Dear Friends of the North 40,
On Tuesday, members of the Natural Resources Commission (NRC) announced that they are seeking amendments to changes to the structure of the Natural Resources Commission being brought forth by the Town Government Study Committee at upcoming Special Town Meeting beginning Nov 2.
The NRC statement follows, and Town Meeting Members can be reached via the Town’s website.
School News: The new Hardy/Hunnewell/Upham Facilities Project Page on the Town Website can be viewed here. The School Superintendent and members of the School Committee also appeared last night before the Advisory Committee and referenced the North 40
NRC Seeks to Retain Independent Role to Protect Public Open Space and the Environment
To supporters of the Wellesley Natural Resources Commission:
Last night, the members of the Wellesley NRC voted on final language for three amendments to the Town Government Study Committee (TGSC) proposal that will be considered at the Special Town Meeting convening on November 2. The TGSC is proposing sweeping changes to Wellesley’s form of government after a review of the current structure.
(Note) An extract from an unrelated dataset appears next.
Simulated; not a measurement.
{"title": "Selective deposition: a molecule's loss from a full layer of triazole [1,2,4-triazole] on amorphous SiO₂ with 4.1 OH per nm², by H₂ [hydrogen]", "notation": "A star marks what is bound to the surface. Where an atom or a bond is called the face's, it may be the layer's.", "scope": "Only a few sorts of loss were searched, and “the by-product” is whatever leaves the layer. What leaves may be another tautomer than the inhibitor's.", "series": [{"series": "Selective deposition: a molecule's loss from a layer of triazole [1,2,4-triazole] on each surface, by H₂ [hydrogen]", "what_changes": "the surface"}, {"series": "Selective deposition: a molecule's loss from a layer of each inhibitor on amorphous SiO₂ with 4.1 OH per nm², by H₂ [hydrogen]", "what_changes": "the inhibitor"}, {"series": "Selective deposition: a molecule's loss from a layer of triazole [1,2,4-triazole] on amorphous SiO₂ with 4.1 OH per nm², by each co-reactant", "what_changes": "the co-reactant"}], "method": {"slab": "The slab was cut from a glass that the learned potential PET-MAD-S 1.6 quenched from the melt, and that r²SCAN+rVV10 relaxed to zero stress. Its lower part is held, and the cut bonds there are capped with H or OH. That potential chose which silanols to condense, and annealed the top, and r²SCAN+rVV10 then chose among several forms. It carries a layer of C₂H₂N₃ from triazole, held by N–Si bonds, in place of some of the face's OH (triazole + OH* → C₂H₂N₃* + H₂O), with 5 in the cell, or 3.4 per nm². Learned potentials proposed that packing, and it's full by our own criterion. For each sort of loss up to three molecules were tried, from the half that the potential finds better held (or the nearest pairs, for a disulfide), and the easiest is given. A weaker one may go sooner, and the last ones later. For this record DFT relaxed all but the 34 held atoms of the slab's 126 (Si₂₉C₁₀H₁₇N₁₅O₅₅), in a periodic cell of 12.05 by 12.04 Å at 91° (1.45 nm²) that is 30 Å high.", "dft": "Plane-wave PAW DFT, with a cutoff of 540 eV (around which the plane waves fade out), the Γ point alone, Gaussian smearing of 0.01 eV and a dipole correction. Each gas is one molecule in a box, at the same cutoff. Structures were converged on r²SCAN+rVV10's own forces, to 0.03 eV/Å unless a doubt says otherwise, by our optimiser, in which a learned potential only chooses the next point. Each energy is then a single point with a search for lower electronic states, magnetic ones included. The values in HSE06-D3(BJ), optB88-vdW, rev-vdW-DF2 and ωB97M-V are such single points on r²SCAN+rVV10's structures, and not those methods' own minima or saddles.", "search_for_poses": "The bound state is the lowest unreacted one that the searches for reactions met, so only places near the reacting sites were tried.", "search_for_reactions": "The sorts of reaction were chosen by rule, from the molecule's groups and the face's sites. Each was searched with the potential PET-MAD (PET-MAD-S 1.6, learned from r²SCAN without spin), with D3(BJ) added, from many docked starts at a few sites of each kind, by climbing from half-made bonds and by driving them. DFT followed the likeliest paths of the likeliest sorts, going by their tops and by how firmly their products are held. A product is its own path's, and a lower one may lie at another site. A saddle has a negative curvature in DFT, and was followed down on both sides. No barrier was searched for between the gas, the bound state and a path's own start. A lower path, or another reaction altogether, may exist.", "warnings": "The optimiser's points go through the program's interface for dynamics, which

The members of the NRC are concerned that the proposed changes will compromise the ability of the NRC to accomplish its mission to protect the environment, conserve open space, and promote recreation in Wellesley.
Through our amendments, we will ask Town Meeting Members to allow the NRC to retain the independence granted by an act of the Massachusetts State Legislature when the NRC was created in 1978. This independent status is similar to the status accorded to the School Department and the Municipal Light Department and their respective boards.
The structure proposed by the TGSC would place the NRC’s department in a new “Planning and Land Management Division,” several layers down in the Town organizational chart, under the Board of Selectmen, the Town Manager, and a Deputy Town Manager. The responsibility for supervising, hiring, and firing the NRC Director would also be shifted from our board to a Deputy Town Manager who would function as the director of this new division. We are deeply concerned that this structure will compromise the independence of the NRC and restrict our ability to execute our environmental mission. For nearly 40 years, the NRC has been an independent voice for environmental concerns in Wellesley, helping maintain the Town’s natural beauty and quality of life. We had hoped the changes proposed by TGSC would allow the NRC to continue to function independently. Ultimately, we determined that the proposal of amendments was our only option.
We wholeheartedly support the concept of a town manager and would like to follow the example of other towns, such as Brookline, Winchester, and Weston, that have very effective town managers who work in collaboration with independent elected boards. In looking at comparable towns, it is clear that there is no one-size-fits-all structure for town government – each town has worked out its own particular solution, and we would like to find a balanced solution for Wellesley.
The NRC was created in response to public dissatisfaction over how open space was managed in Wellesley. In 1977, Town Meeting Members voted to consolidate the management of open space in an elected Natural Resources Commission with a broad mission of stewardship over conservation land, parks, and natural resources, including public education and advocacy. NRC projects include:
- the successful campaign to purchase and preserve Centennial Reservation
- the Integrated Pesticide Management program, which limits the use of pesticides on public land, including parks and playing fields
- the restoration of historic Fuller Brook Park
- the ongoing restoration of Morses Pond
- the protection and enhancement of the Town’s tree canopy through the Tree Planting program for which Wellesley has received the Tree City USA Award for 32 consecutive years.
The pressures on Wellesley’s natural resources and open space are increasing with every passing year. As more and more private open space in town is lost to development, we must continue to preserve and protect our public open space.
We ask you to support the NRC as an independent voice for the environment and open space, and we ask all Town Meeting Members to vote to approve our amendments.